Correct, now translate to python with in memory sqlite database. I will use dataclasses to represent the raw data converted to table like objects

import dataclasses
import sqlite3
from icecream import ic


@dataclasses.dataclass
class AdClick:
    ip: str
    timestamp: str
    text: str

@dataclasses.dataclass
class UserIP:
    ip: str
    user_id: int

@dataclasses.dataclass
class Purchased:
    user_id: int

@dataclasses.dataclass
class AdSummary:
    text: str
    purchased: int
    clicked: int

def parse_ad_click(input_str: str) -> AdClick:
    items = input_str.split(',')
    return AdClick(ip=items[0], timestamp=items[1], text=items[2])

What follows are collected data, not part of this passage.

Simulation summary

Calculations on Pt3SSe3Te2 [#8] (+2% biaxial strain in the (001) plane) with HSE06 yield a DOS near E_F (about ±0.2 eV) of 0.223 states/eV per atom.
With PBEsol, we obtain for Mn7Ru [#139] (on the lattice of V7Ru) a DOS near E_F (about ±0.2 eV) of 2.124 states/eV per atom, a DOS spin polarization near E_F of 62.35 % and a maximum local spin moment of 2.381 μ_B.
With TM, we obtain for ScNiCuAl [#164] a DOS near E_F (about ±0.2 eV) of 0.604 states/eV per atom.
Calculations on VRuCoGa [P4mm] with PBEsol yield a DOS near E_F (about ±0.2 eV) of 0.882 states/eV per atom, an average band velocity magnitude at E_F of 1.663 10⁵ m/s, a DOS spin polarization near E_F of 29.84 %, a Hill-averaged shear modulus G_H of 78.56 GPa, a Hill Young's modulus E_H of 207.6 GPa and an elastic constant C11 of 285.0 GPa.
Calculations on TiMoReS6 [#156] with rVV10 yield a DOS near E_F (about ±0.2 eV) of 0.463 states/eV per atom and a maximum local spin moment of 0.279 μ_B.
With r²SCAN, we obtain for Mn2FeGe3 [#65] a DOS near E_F (about ±0.2 eV) of 0.388 states/eV per atom, a DOS spin polarization near E_F of -10.36 %, a Hill-averaged shear modulus G_H of 83.32 GPa, a Hill Young's modulus E_H of 203.7 GPa, a maximum local spin moment of 2.493 μ_B and a local orbital moment on the most magnetic species of 0.025 μ_B.
With HSE12, we obtain for InAlAsSb [P4/mmm] (on the lattice of InGaAsSb) a DOS near E_F (about ±0.2 eV) of 0.453 states/eV per atom and an average band velocity magnitude at E_F of 8.718 10⁵ m/s.
With r²SCAN, we obtain for W2AlC [#194] (+3.38% shear strain between [11-20] and [0001]) a DOS near E_F (about ±0.2 eV) of 0.619 states/eV per atom, a strain energy per atom of 6.647 meV per atom and a shearing stress of 4.640 GPa.
Calculations on Ti2NbAl5 [I4/mmm] with optB88-vdW yield a DOS near E_F (about ±0.2 eV) of 0.617 states/eV per atom.
With TPSS, we obtain for Fe4TiSi3 [P4/mmm] (+2% biaxial strain in the (001) plane) a DOS near E_F (about ±0.2 eV) of 0.175 states/eV per atom.
With MS2, we obtain for ZrAg3S4 [#215] a DOS near E_F (about ±0.2 eV) of 0.858 states/eV per atom.
With HSE06, we obtain for Nb4GaC2 [#166] (+2% uniaxial strain along [11-20], other dimensions held) a DOS near E_F (about ±0.2 eV) of 0.343 states/eV per atom.
Calculations on β′-TiNi2Al with TM yield a DOS near E_F (about ±0.2 eV) of 0.851 states/eV per atom and an average band velocity magnitude at E_F of 2.891 10⁵ m/s.
With BLYP, we obtain for Sr2Au6In [Fm-3m] (at 1 GPa) (remark: doubtful) a DOS near E_F (about ±0.2 eV) of 0.241 states/eV per atom.
Calculations on RhPdAs [#129] with r²SCAN yield a DOS near E_F (about ±0.2 eV) of 0.144 states/eV per atom.
With r²SCAN, we obtain for RhAg3Pd2 [P4/mmm] a DOS near E_F (about ±0.2 eV) of 0.659 states/eV per atom, a DOS spin polarization near E_F of -43.21 % and a maximum local spin moment of 0.974 μ_B.
Calculations on CuCdGe2As4 [#82] (-1.2% biaxial strain in the (001) plane) with HSE06 (remark: doubtful: the average over energy may be far from the value at the Fermi level itself, and can even change the other way) yield a DOS near E_F (about ±0.2 eV) of 0.379 states/eV per atom.
With EV93, we obtain for InGa3N3As [R3m] (remark: doubtful) a DOS near E_F (about ±0.2 eV) of 0.149 states/eV per atom.
With MVS, we obtain for MnS2 [#164] (+3.6% biaxial strain in the (0001) plane) a DOS near E_F (about ±0.2 eV) of 0.210 states/eV per atom, an average band velocity magnitude at E_F of 4.107 10⁵ m/s, a DOS spin polarization near E_F of 84.12 % and a maximum local spin moment of 3.427 μ_B. As measured, unstrained MnS2 (Pa-3) has an ordered moment of 5 μB (for Mn, 4.2 K).
With AM05, we obtain for FeRu4In5 [#123] a DOS near E_F (about ±0.2 eV) of 1.115 states/eV per atom, a DOS spin polarization near E_F of -27.20 % and a maximum local spin moment of 2.142 μ_B.
Calculations on alpha-Pt2Si (+2.4% biaxial strain in the (100) plane) with PBEsol yield a DOS near E_F (about ±0.2 eV) of 0.248 states/eV per atom, an average band velocity magnitude at E_F of 10.89 10⁵ m/s, a strain energy per atom of 11.47 meV per atom and an average in-plane stress (tensile positive) of 4.555 GPa.
With PBEsol, we obtain for ScCu2Zn [#225] a DOS near E_F (about ±0.2 eV) of 0.618 states/eV per atom, an average band velocity magnitude at E_F of 4.905 10⁵ m/s, a Hill-averaged shear modulus G_H of 33.76 GPa, a Hill Young's modulus E_H of 92.13 GPa, an elastic constant C11 of 138.9 GPa and an elastic constant C12 of 100.2 GPa.
With LDA, we obtain for Cu3PS4 [P-43m] (remark: doubtful: the average over energy may be far from the value at the Fermi level itself, and can even change the other way) a DOS near E_F (about ±0.2 eV) of 0.163 states/eV per atom.
Calculations on MnNi6Al [#123] with PBEsol yield a DOS near E_F (about ±0.2 eV) of 0.954 states/eV per atom, a DOS spin polarization near E_F of -14.84 % and a maximum local spin moment of 3.025 μ_B.
With PBEsol, we obtain for HfMoW2Si4 [#47] a DOS near E_F (about ±0.2 eV) of 0.545 states/eV per atom.
With MN12-L, we obtain for ordered Hf1.5Zr0.5C [#6] (+2% uniaxial strain along [010]) a DOS near E_F (about ±0.2 eV) of 0.539 states/eV per atom.
With r²SCAN, we obtain for CaIn2Sb [#123] (on the lattice of CaIn2Bi) a DOS near E_F (about ±0.2 eV) of 0.403 states/eV per atom.
With rMS-RPBEl, we obtain for PtNi6Ge [#187] (spins alternating (0001) planes) a DOS near E_F (about ±0.2 eV) of 1.214 states/eV per atom, a DOS spin polarization near E_F of -56.25 % and a maximum local spin moment of 0.480 μ_B.
Calculations on B19 TiPd [#51] (+1% uniaxial strain along [001]) with WC yield a DOS near E_F (about ±0.2 eV) of 1.151 states/eV per atom and an average band velocity magnitude at E_F of 2.969 10⁵ m/s.
Calculations on Ga2Al2N3P [#160] (-1% biaxial strain in the (0001) plane) with PBEsol yield a DOS near E_F (about ±0.2 eV) of 0.132 states/eV per atom, a strain energy per atom of 1.758 meV per atom and an average in-plane stress (tensile positive) of -2.129 GPa.
Calculations on ZrGe2 [#180] with HSE06 yield a DOS near E_F (about ±0.2 eV) of 0.315 states/eV per atom.
Calculations on Pb2TeSe [P4/mmm] (on the lattice of Ba2TeSe) with LDA yield a DOS near E_F (about ±0.2 eV) of 0.648 states/eV per atom and an average band velocity magnitude at E_F of 3.577 10⁵ m/s.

def parse_user_ips(input_str: str) -> UserIP:
    items = input_str.split(',')
    return UserIP(ip=items[0], user_id=int(items[1]))

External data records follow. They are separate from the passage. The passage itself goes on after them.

Calculated properties

## CeTl2NaBr6 (P2_1/c)
r2SCAN+U results
Br 4p orbital occupancy per atom: 5.4
normalized first moment of the occupied Br 4p projected density of states about the VBM: -2.27 eV

## AmBa2SbO6 (R-3)
r2SCAN meta-GGA results
m_e*: 3.10 mₑ

## Ga2MnTi5 (I4/mmm)
r2SCAN meta-GGA results
total magnetic moment per atom: 0.26 μ_B/atom

## K3Ca(AsO4)2 (C2/m)
r2SCAN shifted to the HSE06 gap results
calculated onset–gap separation (E_onset − E_gap): 0.15 eV
energy at which direct absorption first reaches 10 per micrometre: 2.95 eV
optical absorption coefficient for vertical transitions at a wavelength of 589 nm: 0.00 per μm
ideal solar cell efficiency η (thickness L = 0.5 μm, direct absorption): 5.7 %

## SrNi2Rh (R3m)
r2SCAN meta-GGA results
shortest Ni–Ni bond length: 2.42 Å
Ni–Rh nearest-neighbor distance: 2.43 Å
Sr–Ni nearest-neighbor distance: 2.85 Å

## IrMnLi4O6 (C2)
r2SCAN+U results
hole effective mass at 3° from [10−1]: 2.4 mₑ
hole effective mass at 3° from [101]: 3.5 mₑ
m_h* along b: 5.7 mₑ

## SrLaIn2 (P21/m)
r2SCAN meta-GGA results
V_zz(Sr): 0.97 ×10²¹ V/m²
Sr quadrupolar asymmetry parameter η_Q: 0.75
Sr quadrupolar coupling magnitude: 7.15 MHz
maximum strontium nuclear quadrupole resonance (NQR) frequency: 1.13 MHz
V_zz(La): 6.92 ×10²¹ V/m²
La quadrupolar asymmetry parameter η_Q: 0.30

## AuLaBaSeS2 (Cmcm)
r2SCAN+rVV10 results
mean Bader charge on barium atoms: 1.49 e
mean Bader charge on lanthanum atoms: 1.87 e
mean Bader charge on gold atoms: -0.16 e
mean Bader charge on selenium atoms: -0.96 e
mean Bader charge on sulfur atoms: -1.12 e

## ZnTe
GW (G₀W₀@r2SCAN) results
calculated electronic band gap: 2.64 eV
expt.: band gap 2.26 eV

## Sn6In2Sr (Cmmm)
r2SCAN meta-GGA results
Sr 4d projected DOS at the Fermi level (states/eV per Sr atom): 0.30
In 5s projected DOS at the Fermi level (states/eV per In atom): 0.11
In 5p projected DOS at the Fermi level (states/eV per In atom): 0.21
Sn 5s projected DOS at the Fermi level (states/eV per Sn atom): 0.068
Sn 5p projected DOS at the Fermi level (states/eV per Sn atom): 0.35

## Mn6Si2B (P-62m)
r2SCAN meta-GGA results
mean Bader charge on manganese atoms: 0.42 e
mean Bader charge on silicon atoms: -0.71 e
mean Bader charge on boron atoms: -1.11 e

## Ag2Pd8Rh (C2/m)
r2SCAN meta-GGA results
net magnetization: 0.28 T
spin polarization P at the Fermi energy: -66 %

## EuSc3B4O12 (C2/c)
r2SCAN meta-GGA results
m_e* (6° from a*): 47 mₑ

## C36H26S4 (P-1)
r2SCAN+rVV10 results
distance to the convex hull: 181 meV per atom
energy of cohesion: 5.26 eV/atom
density: 1.49 g/cm^3

## (NH4)2Co(H2P2O7)2·2H2O (P-1)
HSE06 hybrid DFT results
calculated min. direct gap: 5.13 eV

## AlAgLa (P-62m)
r2SCAN meta-GGA results
mean La Bader volume: 23.7 Å3
mean Ag Bader volume: 27.3 Å3
mean Al Bader volume: 20.4 Å3

## Mo2W3Nb3 (Immm)
r2SCAN meta-GGA results
V/N: 16.5 Å3/atom

## FeCeCaN3 (P2_1/m)
r2SCAN meta-GGA results
calculated min. direct gap: 0.38 eV

## PuKO4 (C2/c)
r2SCAN+U results
Pu–O nearest-neighbor distance: 1.79 Å
K–O nearest-neighbor distance: 2.68 Å

## GaPO2S2 (C2)
r2SCAN meta-GGA results
conduction-band density-of-states effective mass: 0.74 mₑ
electron effective density of states (Nc) at 300 K: 1.6e+19 per cm³
energy distance from the lowest conduction band to the next: 0.92 eV
effective hole mass: 1.4 mₑ
density of states effective mass of holes: 1.4 mₑ
effective density of states for holes at T = 300 K: 4.1e+19 per cm³

## NbMn4Pt (F-43m)
r2SCAN meta-GGA results
absorption cross section per unit volume of a small sphere in water from 400 to 700 nm: 11 μm²/μm³
absorption cross section per unit volume of a small sphere in water from 700 to 1350 nm: 3.2 μm²/μm³

## BaCuPO4Cl (P2_12_12_1)
r2SCAN meta-GGA results
total magnetic moment per atom: 0.00 μ_B/atom

## In4Ag2Ba (Cmmm)
r2SCAN meta-GGA results
V_zz(Ba): 4.07 ×10²¹ V/m²
Ba quadrupolar asymmetry parameter η_Q: 0.06
Ba quadrupolar coupling magnitude: 23.3 MHz
maximum barium nuclear quadrupole resonance (NQR) frequency: 11.6 MHz
V_zz(Ag): -3.54 ×10²¹ V/m²
Ag quadrupolar asymmetry parameter η_Q: 0.24

## FeMg7Si4O16 (P-1)
HSE06 hybrid DFT results
magnitude of the largest Fe magnetic moment within atomic spheres: 3.49 Bohr magnetons

## Rh6SrSi3As (P-6m2)
r2SCAN meta-GGA results
V_zz(Sr): -3.93 ×10²¹ V/m²
Sr quadrupolar asymmetry parameter η_Q: 0.00
Sr quadrupolar coupling magnitude: 29.0 MHz
maximum strontium nuclear quadrupole resonance (NQR) frequency: 4.84 MHz
V_zz(Si): 3.02 ×10²¹ V/m²
Si quadrupolar asymmetry parameter η_Q: 0.39

## C3H9HgI3S (P2_1/c)
r2SCAN+rVV10 results
formation energy: -0.23 eV/atom

## Ni11YSi (C2/m)
r2SCAN meta-GGA results
resistivity × MFP, worst axis: 17.6 ×10⁻¹⁶ Ω m²
charge-current spin polarization P_j: 51 %

## CdCu2GeTe2Se2 (C2)
r2SCAN+rVV10 results
mean Bader charge on copper atoms: 0.32 e
mean Bader charge on cadmium atoms: 0.68 e
mean Bader charge on germanium atoms: 0.68 e
mean Bader charge on tellurium atoms: -0.35 e
mean Bader charge on selenium atoms: -0.65 e

## Ni17Sc2 (R-3m)
r2SCAN meta-GGA results
scandium site moment: -0.14 Bohr magnetons

## Ba3In8Ge3 (Immm)
r2SCAN meta-GGA results
mean Bader charge on barium atoms: 1.20 e
mean Bader charge on indium atoms: -0.24 e
mean Bader charge on germanium atoms: -0.56 e

## hungchaoite (MgB4O5(OH)4·7H2O)
r2SCAN+rVV10 results
mean Bader charge on magnesium atoms: 1.78 e
mean Bader charge on hydrogen atoms: 0.64 e
mean Bader charge on boron atoms: 2.43 e
mean Bader charge on oxygen atoms: -1.44 e

## MoNaKS4 (P2_1/m)
r2SCAN+rVV10 results
calculated electronic band gap: 1.52 eV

def run_analysis(ad_clicks: list[AdClick], user_ips: list[UserIP], purchased: list[Purchased]) -> list[AdSummary]:
    con = sqlite3.connect(':memory:')
    con.execute("CREATE TABLE AdClick(ip text, description text);")
    [con.execute("INSERT INTO AdClick (ip, description) VALUES (?, ?)", (ad_click.ip, ad_click.text)) for ad_click in ad_clicks]
    con.execute("CREATE TABLE UserIP(ip text, user_id int);")
    [con.execute("INSERT INTO UserIP (ip, user_id) VALUES (?, ?)", (user_ip.ip, user_ip.user_id)) for user_ip in user_ips]
    con.execute("CREATE TABLE Purchased(user_id int);")
    [con.execute("INSERT INTO Purchased (user_id) VALUES (?)", ([purchase.user_id])) for purchase in purchased]
    results = con.execute("""
        SELECT sums.description, COALESCE(purch.total, 0) purchased, COALESCE(sums.total, 0) clicks
        FROM (
            select a.description, count(*) total
            from AdClick a
            group by a.description
        ) sums
        LEFT JOIN
        (
            select AC.description, COUNT(*) total
            from Purchased p
            inner join UserIP UI on p.user_id = UI.user_id
            inner join AdClick AC on UI.ip = AC.ip
            group by AC.description
        ) purch
        on sums.description = purch.description
        order by sums.description
        """)
    summaries = []
    for result in results:
        summaries.append(AdSummary(text=result[0], purchased=result[1], clicked=result[2]))
    return summaries


if __name__ == '__main__':

    ad_clicks_raw = [
        "1.1.1.1, 2025-04-05, Shortbread Cookies",
        "1.1.1.2, 2025-04-06, Shortbread Cookies",
        "1.1.1.3, 2025-04-06, Shortbread Cookies",
        "1.1.1.4, 2025-04-07, Bagels",
    ]
    purchased_raw = [123, 124]

    user_ips_raw = [
        "1.1.1.1, 123",
        "1.1.1.3, 124",
        "1.1.1.4, 125",
    ]

    for analysis_result in run_analysis([parse_ad_click(x) for x in ad_clicks_raw],
                           [parse_user_ips(x) for x in user_ips_raw],
                           [Purchased(user_id=p) for p in purchased_raw]):
        ic(f'{analysis_result.purchased} of {analysis_result.clicked} {analysis_result.text.strip()}')

Python Results

ic| f'{r.purchased} of {r.clicked} {r.text.strip()}': '0 of 1 Bagels'
ic| f'{r.purchased} of {r.clicked} {r.text.strip()}': '2 of 3 Shortbread Cookies'

Correct and I would say this is easier to understand and extend because it allows for modeling the data relationships explicitly while allowing inspection and querying.